Nearly every FRPG game organizes the players / player characters into parties - groups of adventurers that work together, typically each bringing different abilities. This is a standard “trope” of RPGs.
There are a huge number of role-playing plots that can be used if you put the party into something bigger than the party. The main one that jumps out at me is the traitor. How many really cool movies have you seen where the true action of the movie was about finding the traitor within an organization? But if you try to do that with just the party, then you force the players to work against each other. I have never seen that work out. So if you want to have a traitor hunt, but the party won’t work, what do you do? You make it bigger than the party.
By having the party work within a bigger organization, you can activate a traitor while still keeping the party together and working as a team. This can be great for a murder mystery plot. If you make one of the PCs the bad guy (even if he has good reasons) you will never get the trust back within the party. Worse yet, you may never get the trust back with that entire group of players (friends). They may claim to be adults and be able to work through it, but you can never fully separate player knowledge from character knowledge.
But what organizations? It can be simple: an adventurers’ guild, a school or university, an army unit, or a secret society. Secret societies make the perfect choices for stuff like this because they are secret. It’s tougher for another member of the adventurers’ guild to “betray” the guild, because there really isn’t anything there. With a secret society, there are almost always rivals. This gives something meaty to betray.
Why push this line? Because with a secret society, it is worthwhile to make up enough NPCs that could be traitors to the organization. I like this as a first mission within the organization - You guys are not the traitors because you weren’t here / members when the first bad thing happened. Therefore, we need you to find out who the traitor is. Then when they succeed - they know everybody who is in the secret organization and those NPCs you wrote up are still of value to the campaign (other than the traitor who is likely dead).

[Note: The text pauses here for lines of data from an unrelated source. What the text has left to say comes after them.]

Relaxed structures: Ti6PtGe2

One point defect at a time was put into Ti6PtGe2: Pt-on-Ti antisite (13-fold site); Ge vacancy; Ti-on-Ge antisite. The perfect cell has 27 atoms. Its lattice was held, and the atoms relaxed.

A neutral Pt-on-Ti antisite (13-fold site) in Ti6PtGe2 (P-62m), 27-atom cell, relaxed in r2SCAN:
27
Lattice="-3.5987 6.2331 -3.2916 7.1973 0 -3.2916 -3.5987 -6.2331 -3.2916" pbc="T T T"
Pt -0.014 0 -9.834
Ti 0.977 -1.632 -8.166
Ti -1.911 0 -8.173
Ti 0.977 1.632 -8.166
Ti 2.104 -3.83 -6.632
Ti -1.457 -2.565 -6.584
Pt 2.744 0 -6.572
Ti -1.457 2.565 -6.584
Ti 2.104 3.83 -6.632
Ti -4.278 0 -6.542
Pt -0.073 0 -6.488
Ti -2.639 -4.629 -4.976
Ge 3.61 -2.111 -4.994
Ti 0.979 -1.728 -4.957
Ti 5.294 0 -5.013
Ti 0.979 1.728 -4.957
Ge 3.61 2.111 -4.994
Ti -2.639 4.629 -4.976
Ge 0.001 -4.21 -4.942
Ge -3.554 -2.118 -4.883
Ti -2.006 0 -4.901
Ge -3.554 2.118 -4.883
Ge 0.001 4.21 -4.942
Pt -0.011 0 -3.405
Ti -1.377 -2.636 -3.256
Ti 2.963 0 -3.35
Ti -1.377 2.636 -3.256

A neutral Pt-on-Ti antisite (13-fold site) in Ti6PtGe2 (P-62m), 27-atom cell, relaxed in PBEsol:
27
Lattice="-3.5811 6.2027 -3.2459 7.1622 0 -3.2459 -3.5811 -6.2027 -3.2459" pbc="T T T"
Pt -0.016 0 -9.688
Ti 0.987 -1.642 -8.054
Ti -1.924 0 -8.062
Ti 0.987 1.642 -8.054
Ti 2.086 -3.821 -6.544
Ti -1.45 -2.547 -6.49
Pt 2.72 0 -6.474
Ti -1.45 2.547 -6.49
Ti 2.086 3.821 -6.544
Ti -4.263 0 -6.433
Pt -0.072 0 -6.408
Ti -2.62 -4.599 -4.9
Ge -0.003 -4.189 -4.874
Ge 3.591 -2.098 -4.939
Ti 0.983 -1.734 -4.896
Ti 5.263 0 -4.946
Ti 0.983 1.734 -4.896
Ge 3.591 2.098 -4.939
Ge -0.003 4.189 -4.874
Ti -2.62 4.599 -4.9
Ge -3.535 -2.107 -4.8
Ti -2.003 0 -4.828
Ge -3.535 2.107 -4.8
Pt -0.001 0 -3.361
Ti 2.938 0 -3.316
Ti -1.358 -2.614 -3.212
Ti -1.358 2.614 -3.212

A neutral Ge vacancy in Ti6PtGe2 (P-62m), 27-atom cell, relaxed in r2SCAN:
{"group": "R3", "cell": {"a": 12.466, "c": 9.875}, "sites": [["Ge", "3a", 0, 0, 0.1623], ["Ge", "3a", 0, 0, 0.5059], ["Ge", "9b", 0.0003, 0.6694, 0.8331], ["Pt", "9b", 0.0008, 0.337, 0.3333], ["Ti", "9b", 0.0631, 0.8625, 0.3332], ["Ti", "9b", 0.0631, 0.8613, 0.0089], ["Ti", "9b", 0.0652, 0.8611, 0.6573], ["Ti", "9b", 0.1778, 0.4231, 0.835], ["Ti", "9b", 0.1785, 0.4231, 0.1663], ["Ti", "9b", 0.1848, 0.4339, 0.4991]]}

A neutral Ge vacancy in Ti6PtGe2 (P-62m), 27-atom cell, relaxed in PBEsol:
{"group": "R3", "cell": {"a": 12.405, "c": 9.738}, "sites": [["Ge", "3a", 0, 0, 0.1639], ["Ge", "3a", 0, 0, 0.5044], ["Ge", "9b", 0.0001, 0.6698, 0.8331], ["Pt", "9b", 0.0012, 0.337, 0.3333], ["Ti", "9b", 0.0637, 0.8622, 0.009], ["Ti", "9b", 0.064, 0.8627, 0.3328], ["Ti", "9b", 0.066, 0.862, 0.6576], ["Ti", "9b", 0.179, 0.4237, 0.8346], ["Ti", "9b", 0.18, 0.4235, 0.1662], ["Ti", "9b", 0.1872, 0.4368, 0.4997]]}

A neutral Ti-on-Ge antisite in Ti6PtGe2 (P-62m), 27-atom cell, relaxed in r2SCAN:
{"group": "R3", "cell": {"a": 12.466, "c": 9.875}, "sites": [["Ge", "3a", 0, 0, 0.1512], ["Ge", "3a", 0, 0, 0.516], ["Ge", "9b", 0.0006, 0.6625, 0.8336], ["Pt", "9b", 0.0021, 0.3344, 0.9997], ["Ti", "3a", 0, 0, 0.8323], ["Ti", "9b", 0.0587, 0.8671, 0.3344], ["Ti", "9b", 0.0651, 0.8569, 0.9951], ["Ti", "9b", 0.0653, 0.8569, 0.6707], ["Ti", "9b", 0.1769, 0.4168, 0.4996], ["Ti", "9b", 0.1789, 0.4241, 0.1686], ["Ti", "9b", 0.1801, 0.4252, 0.8318]]}

A neutral Ti-on-Ge antisite in Ti6PtGe2 (P-62m), 27-atom cell, relaxed in PBEsol:
{"group": "R3", "cell": {"a": 12.405, "c": 9.738}, "sites": [["Ge", "3a", 0, 0, 0.1524], ["Ge", "3a", 0, 0, 0.5152], ["Ge", "9b", 0.0011, 0.6632, 0.8335], ["Pt", "9b", 0.0017, 0.3339, 0.9999], ["Ti", "3a", 0, 0, 0.8311], ["Ti", "9b", 0.0593, 0.8672, 0.3347], ["Ti", "9b", 0.0655, 0.8582, 0.9961], ["Ti", "9b", 0.0661, 0.8574, 0.6692], ["Ti", "9b", 0.1788, 0.4179, 0.4994], ["Ti", "9b", 0.1801, 0.4247, 0.1687], ["Ti", "9b", 0.1811, 0.4258, 0.8323]]}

That plan / plot works, but then the players don’t get the emotional hit of actually being betrayed, because they haven’t worked with these people before. You know how to do that? You roll it up like this, first mission and all. The party finds and exposes the traitor. But they don’t realize that the traitor they found was the underling. The boss traitor is still active in the organization, and it will take a whole bunch more missions before they are able to realize that the mole is still active and then go find that one. Now, they can run through the same group of NPCs but this time hopefully find the boss - someone who has been their “friend” for months.
There are countless traitor scenarios as well as others that require the party to have friends that are not PCs but instead NPCs. If the PCs’ whole world is the party, then there is so much that gets left behind. By making it bigger than them, you give yourself so many more plots to work with.